Tales of Bit-Twisting Terror

Episode 2: Fear Not a Constant Mod

A piece of hardware had five memory-mapped registers implementing an array of five words.  For obscure but important reasons, the words could not be ordered as one might expect: [0] first and [4] last.  No, instead, the memory-mapped registers in address order were actually going to contain the elements of the array in the order [1], [2], [3], [4], [0].

Odd, but it could be worse. I coded up some access macros that would map an index into this array.  Being once upon a time a mathematician, I knew that the simple mapping (i-1) mod 5 would do the trick to convert a "normal" index into the rotated form.  And so would (i+4) mod 5, and this variant might be somewhat safer when used with unsigned data.

The resulting macro elicited some groans.  "We have to do a division to access an MMR?  This is going to slow down a hot path through the interrupt handler!"

Not really.  You see, when we designed the instruction set for the Cray X1 processor, we made sure that it would support a variant form of the integer multiplication instruction.  Binary multiplication of two n-bit values yields a product with 2n bits in it.  A normal integer multiplication function truncates that product and returns its lower half.  The variant form, however, returns the upper half of the product.  (This instruction exists on the DEC Alpha processor as UMULH, and the upper half of a binary product is also available by other means on the MIPS and Intel x86 processors too.)

Besides its obvious value for multiprecision arithmetic, being able to recover the upper half of a binary product makes integer division by a constant value into a cheap operation, at least when compared to the general integer division instruction (assuming that a processor even has one).  And if division by a constant is inexpensive, then so is a modulus.

The technique is straightforward, though the resulting machine instructions seem somewhat magical.  The idea is to replace an integer division by a constant value with a multiplication by the value's fixed-point reciprocal value.

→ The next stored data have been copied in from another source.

| Compound | Space group | System | Theory | Remark | Result |
|---|---|---|---|---|---|
| GaAlSb2 | Cm | +0.8% uniaxial strain along [001] | DFT (LDA) | - | energy relative to the unstrained cell 0.369 meV/atom; uniaxial stress, positive in tension 0.549 GPa |
| rock-salt scandium(III) nitride | #225 | shear strain of +2.25% between the [001] and [110] directions | LAK | - | energy relative to the unstrained cell 3.274 meV/atom; shear stress 4.007 GPa |
| tricalcium diphosphide | #164 | under uniaxial strain of +2% in the [11-20] direction, other dimensions fixed | PET-OMat-S (machine-learned potential) | - | energy relative to the unstrained cell 2.533 meV/atom; uniaxial stress, positive in tension 1.515 GPa |
| ZnSnO2 | #6 | +0.75% equibiaxial strain in (001) | SevenNet-0 (machine-learned potential) | - | energy relative to the unstrained cell 0.356 meV/atom; mean in-plane stress, positive in tension 0.479 GPa |
| Sn5S4Se | Immm | +2% biaxial strain in the (001) plane | DFT (LDA) | - | energy relative to the unstrained cell 6.776 meV/atom; mean in-plane stress, positive in tension 2.242 GPa |
| TiCo2Al | #123 | (001) in-plane biaxial strain of +2%, no out-of-plane cell relaxation | SevenNet-l3i5 (machine-learned potential) | - | energy relative to the unstrained cell 10.71 meV/atom; mean in-plane stress, positive in tension 6.617 GPa |
| GeSi3O8 | #71 | +0.75% equibiaxial strain in (001) | rigid-ion Morse (force field) | - | energy relative to the unstrained cell 1.993 meV/atom; mean in-plane stress, positive in tension 4.876 GPa |
| LiAsF6 | R-3 | +3% biaxial strain in the (10-10) plane, other dimensions held | CHGNet 0.3.0+D3(BJ) (machine-learned potential) | - | energy relative to the unstrained cell 3.689 meV/atom; mean in-plane stress, positive in tension 1.544 GPa |
| Rb2Ca2AsSb | #99 | +0.5% equibiaxial strain in (001) | MACE-MPA-0 (machine-learned potential) | - | energy relative to the unstrained cell 0.199 meV/atom; mean in-plane stress, positive in tension 0.169 GPa |
| Cd2STe | #160 | under uniaxial strain of +3% in the [1-100] direction, other dimensions fixed | Stillinger-Weber (force field) | - | energy relative to the unstrained cell 6.706 meV/atom; uniaxial stress, positive in tension 2.461 GPa |
| AgCu2Al | #44 | -1.6% axial strain in the [001] direction | DFT-PBEsol | doubtful | energy relative to the unstrained cell 1.095 meV/atom |
| GeSnS2Se2 | - | sheet, ε_biax = -1.2% in plane | PET-OMAD-S (machine-learned potential) | - | energy relative to the unstrained cell 3.259 meV/atom; mean in-plane stress, positive in tension -1.189 N/m |
| CuInW2O8 | C2/c | +1% biaxial strain in the (001) plane | PET-OMAD-S (machine-learned potential) | - | energy relative to the unstrained cell 1.035 meV/atom; mean in-plane stress, positive in tension 1.482 GPa |
| Pb2AlNbO6 | #123 | +3% axial strain in the [110] direction | DFT-PBE | - | energy relative to the unstrained cell 8.272 meV/atom; uniaxial stress, positive in tension 7.074 GPa |
| MgZnO2 | #123 | (001) in-plane biaxial strain of +3%, no out-of-plane cell relaxation | PET-OMAD-S (machine-learned potential) | - | energy relative to the unstrained cell 17.69 meV/atom; mean in-plane stress, positive in tension 9.036 GPa |
| InGa2Al3N6 | #8 | +1.2% equibiaxial strain in (010) | DFT-PBE | - | energy relative to the unstrained cell 3.656 meV/atom; mean in-plane stress, positive in tension 4.215 GPa |
| TaMoCuAl5 | #123 | (001) in-plane biaxial strain of -3%, no out-of-plane cell relaxation | SevenNet-0 (machine-learned potential) | - | energy relative to the unstrained cell 29.19 meV/atom; mean in-plane stress, positive in tension -11.21 GPa |
| Ta2AsP | Imm2 | +2.25% uniaxial strain along [100], other dimensions held | DFT-PBE | - | energy relative to the unstrained cell 7.959 meV/atom; uniaxial stress, positive in tension 6.830 GPa |
| KCoO2 | #67 | -2% equibiaxial strain in (110) | PET-OMat-S (machine-learned potential) | - | energy relative to the unstrained cell 5.602 meV/atom; mean in-plane stress, positive in tension -3.174 GPa |
| In3AlO6 | R3 | +1.8% shear strain between [1-100] and [0001] | DFT-PBE | - | energy relative to the unstrained cell 0.791 meV/atom; shear stress 1.173 GPa |
| high cristobalite (silicon(IV) oxide) | - | -1% equibiaxial strain in (110) | BKS (force field) | - | energy relative to the unstrained cell 2.870 meV/atom; mean in-plane stress, positive in tension -2.720 GPa |
| CoPtPdZn | Pmm2 | -2% biaxial strain in the (100) plane | SevenNet-l3i5 (machine-learned potential) | - | energy relative to the unstrained cell 8.129 meV/atom; mean in-plane stress, positive in tension -4.622 GPa |
| Be3ZnO3Se | #6 | -1.5% axial strain in the [100] direction | SevenNet-0+D3(BJ) (machine-learned potential) | - | energy relative to the unstrained cell 0.764 meV/atom; uniaxial stress, positive in tension -1.505 GPa |
| orthorhombic barium titanium oxide | - | +1.5% axial strain in the [001] direction | PET-OMat-S+D3(BJ) (machine-learned potential) | - | energy relative to the unstrained cell 1.298 meV/atom; uniaxial stress, positive in tension 2.038 GPa |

Calculated properties

Pd₆BAs₂ (P2₁/c) | DFT (r2SCAN) | quadrupole coupling size (As): 23.2 MHz | highest NQR line (As): 12.5 MHz
ordered Cs₂K₀.₅Li₀.₅FeF₆ (R3̄m) | r2SCAN+U | quadrupole coupling size (Li): 0.092 MHz | highest NQR line (Li): 0.046 MHz | field gradient Vzz (Fe): -0.70 ×10²¹ V/m² | field gradient's asymmetry (Fe): 0.00
Zn₆Mg₂Ba (Immm) | DFT (r2SCAN) | quadrupole coupling size (Mg): 3.28 MHz | highest NQR line (Mg): 0.881 MHz
LuLaCs₂S₄ (P3̄m1) | r2SCAN+rVV10 | quadrupole coupling size (La): 11.4 MHz | highest NQR line (La): 2.44 MHz | field gradient Vzz (Lu): 9.06 ×10²¹ V/m² | field gradient's asymmetry (Lu): 0.00 | quadrupole coupling size (Lu): 764 MHz | highest NQR line (Lu): 164 MHz
C₅H₆BrNO₄S (P2₁/c) | r2SCAN+rVV10 | quadrupole coupling size (S): 2.26 MHz | highest NQR line (S): 1.16 MHz | field gradient Vzz (Br): 80.0 ×10²¹ V/m² | field gradient's asymmetry (Br): 0.07 | quadrupole coupling size (Br): 597 MHz | highest NQR line (Br): 299 MHz
Sn₂ZnMgBa (I4̄m2) | DFT (r2SCAN) | quadrupole coupling size (Mg): 3.37 MHz | highest NQR line (Mg): 1.01 MHz | field gradient Vzz (Zn): -1.19 ×10²¹ V/m² | field gradient's asymmetry (Zn): 0.00 | quadrupole coupling size (Zn): 3.52 MHz | highest NQR line (Zn): 1.06 MHz
BiSr (P6₃/mmc) | r2SCAN+rVV10 | quadrupole coupling size (Bi): 1096 MHz | highest NQR line (Bi): 183 MHz
Bi2MnTe4 (R-3m) | r2SCAN+rVV10 | quadrupole coupling size (Mn): 3.09 MHz | highest NQR line (Mn): 0.926 MHz
CuHfB (Cmcm) | DFT (r2SCAN) | quadrupole coupling size (Cu): 7.36 MHz | highest NQR line (Cu): 4.11 MHz | field gradient Vzz (B): 0.34 ×10²¹ V/m² | field gradient's asymmetry (B): 0.40 | quadrupole coupling size (B): 0.332 MHz | highest NQR line (B): 0.170 MHz
Ga₆Zr₂Sc (P6/mmm) | DFT (r2SCAN) | quadrupole coupling size (Zr): 7.32 MHz | highest NQR line (Zr): 2.19 MHz | field gradient Vzz (Ga): 0.59 ×10²¹ V/m² | field gradient's asymmetry (Ga): 0.22 | quadrupole coupling size (Ga): 2.46 MHz | highest NQR line (Ga): 1.24 MHz
CuSc₂Ge (P2₁/m) | DFT (r2SCAN) | quadrupole coupling size (Ge): 11.7 MHz | highest NQR line (Ge): 1.94 MHz
NbNaKCl₆ (P3̄1c) | r2SCAN+rVV10 | quadrupole coupling size (Na): 0.678 MHz | highest NQR line (Na): 0.342 MHz | field gradient Vzz (Nb): 14.2 ×10²¹ V/m² | field gradient's asymmetry (Nb): 0.04 | quadrupole coupling size (Nb): 110 MHz | highest NQR line (Nb): 18.4 MHz
GaIn₂Y₆ (P6̄2m) | DFT (r2SCAN) | quadrupole coupling size (Ga): 23.3 MHz | highest NQR line (Ga): 11.6 MHz
Ga₄Zn₂Ta (I4/mmm) | DFT (r2SCAN) | quadrupole coupling size (Zn): 15.6 MHz | highest NQR line (Zn): 4.46 MHz | field gradient Vzz (Ga): -9.00 ×10²¹ V/m² | field gradient's asymmetry (Ga): 0.34 | quadrupole coupling size (Ga): 37.2 MHz | highest NQR line (Ga): 19.0 MHz
InZn₂Mg₄ (R3̄m) | DFT (r2SCAN) | quadrupole coupling size (In): 29.2 MHz | highest NQR line (In): 4.86 MHz
Mo₂CrTe₆ (C2/m) | r2SCAN+rVV10 | quadrupole coupling size (Mo): 4.51 MHz | highest NQR line (Mo): 1.29 MHz
Mo₃Hf₃AsP₂ (P6̄2m) | DFT (r2SCAN) | quadrupole coupling size (Mo): 2.35 MHz | highest NQR line (Mo): 0.664 MHz | field gradient Vzz (As): -2.79 ×10²¹ V/m² | field gradient's asymmetry (As): 0.00 | quadrupole coupling size (As): 21.0 MHz | highest NQR line (As): 10.5 MHz
BiCa₃N (P6₃/mmc) | r2SCAN+rVV10 | quadrupole coupling size (Bi): 229 MHz | highest NQR line (Bi): 38.2 MHz | field gradient Vzz (N): -2.41 ×10²¹ V/m² | field gradient's asymmetry (N): 0.00 | quadrupole coupling size (N): 1.19 MHz | highest NQR line (N): 0.892 MHz
NbOF3 (Aem2) | r2SCAN+rVV10 | quadrupole coupling size (O): 1.47 MHz | highest NQR line (O): 0.403 MHz
GaHg₂CuTe₄ (I4̄2m) | r2SCAN+rVV10 | quadrupole coupling size (Ga): 5.35 MHz | highest NQR line (Ga): 2.67 MHz | field gradient Vzz (Te): 18.6 ×10²¹ V/m² | field gradient's asymmetry (Te): 0.65
CaEu2AsBr3 (P4/mmm) | r2SCAN+rVV10 | quadrupole coupling size (Eu): 382 MHz | highest NQR line (Eu): 114 MHz | field gradient Vzz (As): 3.81 ×10²¹ V/m² | field gradient's asymmetry (As): 0.00 | quadrupole coupling size (As): 28.7 MHz | highest NQR line (As): 14.3 MHz
C₈H₇CoNO₅ (P1̄) | r2SCAN+rVV10 | quadrupole coupling size (Co): 94.7 MHz | highest NQR line (Co): 18.4 MHz
MnNiAsO₆ (P3̄1c) | r2SCAN+U | quadrupole coupling size (Mn): 12.0 MHz | highest NQR line (Mn): 3.59 MHz | field gradient Vzz (As): 1.99 ×10²¹ V/m² | field gradient's asymmetry (As): 0.00 | quadrupole coupling size (As): 15.0 MHz | highest NQR line (As): 7.48 MHz
KLiCeO3 (P21/m) | DFT (r2SCAN) | quadrupole coupling size (Li): 0.116 MHz | highest NQR line (Li): 0.060 MHz | field gradient Vzz (Ce): 27.1 ×10²¹ V/m² | field gradient's asymmetry (Ce): 0.02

To implement a fast unsigned 64-bit division by five, as in this case, you just multiply by 14757395258967641292, take the upper half of the 128-bit full product, and shift it right two bits.

Whoa.

This makes much more sense if you consider the binary values involved as fixed-point numbers and watch where the binary point is placed in them.  Everybody knows what floating-point values look like (IEEE-754 nearly exclusively today) and more or less how they work, but non-integral fixed-point numbers are somewhat less commonly known and used.

The binary reciprocal of five is a repeating fraction.

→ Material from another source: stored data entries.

First-principles data

We ran r2SCAN on monoclinic HfZr5C6 (space group C2/m, No. 12) and found that its enthalpy of formation is -1.01 eV per atom.
We ran PBEsol on LiMg2In3 (space group P4/mmm) and found that its enthalpy of formation is -0.18 eV per atom.
When rhombohedral TlLaO2 (space group R-3m, No. 166) is calculated with r2SCANh, the enthalpy of formation is -2.44 eV per atom.
When La8Cu7O19 (space group C2/c) is calculated with r2SCAN+U, the enthalpy of formation is -2.54 eV per atom.
We ran r2SCAN on orthorhombic Rb20Ge5O4 (space group I222, No. 23) and found that its enthalpy of formation is -0.58 eV per atom.
When VCrAlGe (space group F-43m) is calculated with r2SCAN, the enthalpy of formation is -0.12 eV per atom.
When orthorhombic ordered Ga0.5Al0.5N (space group Pmc2_1, No. 26) is calculated with r2SCAN+rVV10, the enthalpy of formation is -1.19 eV per atom.
We ran r2SCAN on rhombohedral GeC3Cl (space group R32, No. 155) and found that its enthalpy of formation is -0.25 eV per atom.
We ran r2SCAN+U on orthorhombic PdMoO4 (space group Cmmm, No. 65) and found that its enthalpy of formation is -1.35 eV per atom.
We ran r2SCAN+rVV10 on CuMg2Se6 (space group Pbca) and found that its enthalpy of formation is -0.69 eV per atom.
When tetragonal Li6Mg2CdSi3Te12 (space group I-4, No. 82) is calculated with r2SCAN, the enthalpy of formation is -0.72 eV per atom.
We ran HSE06 on tetragonal GaIrTeO6 (space group P4_2nm, No. 102) and found that its enthalpy of formation is -1.16 eV per atom.
We ran HSE06 on triclinic K3Na2LiAsP17 (space group P1, No. 1) and found that its enthalpy of formation is -0.35 eV per atom.
We ran HSEsol on orthorhombic LiCaBr3Cl2 (space group Ima2, No. 46) and found that its enthalpy of formation is -1.55 eV per atom.
We ran r2SCANh on beta-Ga2Se3 (space group Cc, No. 9) and found that its enthalpy of formation is -0.74 eV per atom. In experiments on Ga2Se3 (phase not stated), the formation enthalpy is -406 kJ/mol (298 K, emf cell).
When orthorhombic Cr3GeB4 (space group Pmmm, No. 47) is calculated with PBEsol, the enthalpy of formation is -0.32 eV per atom.
We ran r2SCAN on trigonal Sr3TiV2O9 (space group P-3m1, No. 164) and found that its enthalpy of formation is -3.18 eV per atom.
When NH4F-I is calculated with optB86b-vdW, the enthalpy of formation is -0.91 eV per atom. When NH4F (P63mc) is measured, the formation enthalpy is -463.96 kJ/mol (solid, 298 K).
We ran r2SCAN on tetragonal ordered TaW0.5Mo1.5N (space group P4mm, No. 99) and found that its enthalpy of formation is -0.65 eV per atom.
When PdV2S6 (space group C2/m) is calculated with r2SCAN+rVV10, the enthalpy of formation is -0.75 eV per atom.
When Lu2PdSi3 (space group C2221) is calculated with r2SCAN, the enthalpy of formation is -0.85 eV per atom.
We ran HSE06 on AgGa3As2S2 (space group P-4m2) and found that its enthalpy of formation is -0.51 eV per atom.
We ran r2SCAN on monoclinic Ti10O13N3 (space group Cm, No. 8) and found that its enthalpy of formation is -2.94 eV per atom.
When Cs4Ni3O5(O2) (space group C2/m) is calculated with r2SCAN+U, the enthalpy of formation is -1.17 eV per atom.
We ran r2SCAN on tetragonal Hf4TaN5 (space group I4/m, No. 87) and found that its enthalpy of formation is -1.71 eV per atom.
We ran r2SCAN+U on high-pressure (VO)2P2O7 and found that its enthalpy of formation is -2.47 eV per atom.
We ran r2SCAN on orthorhombic Ir2InP (space group Pmmn, No. 59) and found that its enthalpy of formation is -0.49 eV per atom.
When trigonal YTiTaO6 (space group P-3, No. 147) is calculated with r2SCANh, the enthalpy of formation is -3.48 eV per atom.
We ran r2SCAN+rVV10 on monoclinic (NO)(PF6) (space group Pc, No. 7) and found that its enthalpy of formation is -2.14 eV per atom.
When L12 Cu3Al is calculated with r2SCAN, the enthalpy of formation is -0.19 eV per atom. Measurements on Cu3Al (phase not stated) find a formation enthalpy of -16.8 kcal/mol (298 K).
We ran r2SCAN+rVV10 on trigonal Cs2Rb6Pd (space group P-3m1, No. 164) and found that its enthalpy of formation is 0.07 eV per atom.
When hexagonal FeMoN2 (space group P6_3/mmc, No. 194) is calculated with r2SCAN, the enthalpy of formation is -0.40 eV per atom.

1/5 == 1/8 + 1/16 + 1/128 + 1/256 + ... == 0.0011001100110011... (binary)

To get 64-bit precision, we'll effectively shift that value leftwards two bits, and use

4/5 == 0.11001100110011... (binary)
    == 0x0.cccccccccccccccc (hexadecimal)

That's where the magic constant came from.  When we multiply the numerator by 0xcccccccccccccccc and take the upper half of the 128-bit full product, there is an implicit binary point to the left of the reciprocal value, and another right between the upper and lower halves of the full product.  This means that the upper half of the product equals floor(4x/5), and thus by shifting that value right by two bits we have floor(floor(4x/5) / 4), which is floor(x/5).

One need not do this work by hand unless the compiler is pretty lame.  Instead, while keeping in mind a general fear and loathing of expensive operations like general integer division on most processors, it's important to recognize that the special case of a constant denominator can be cheap.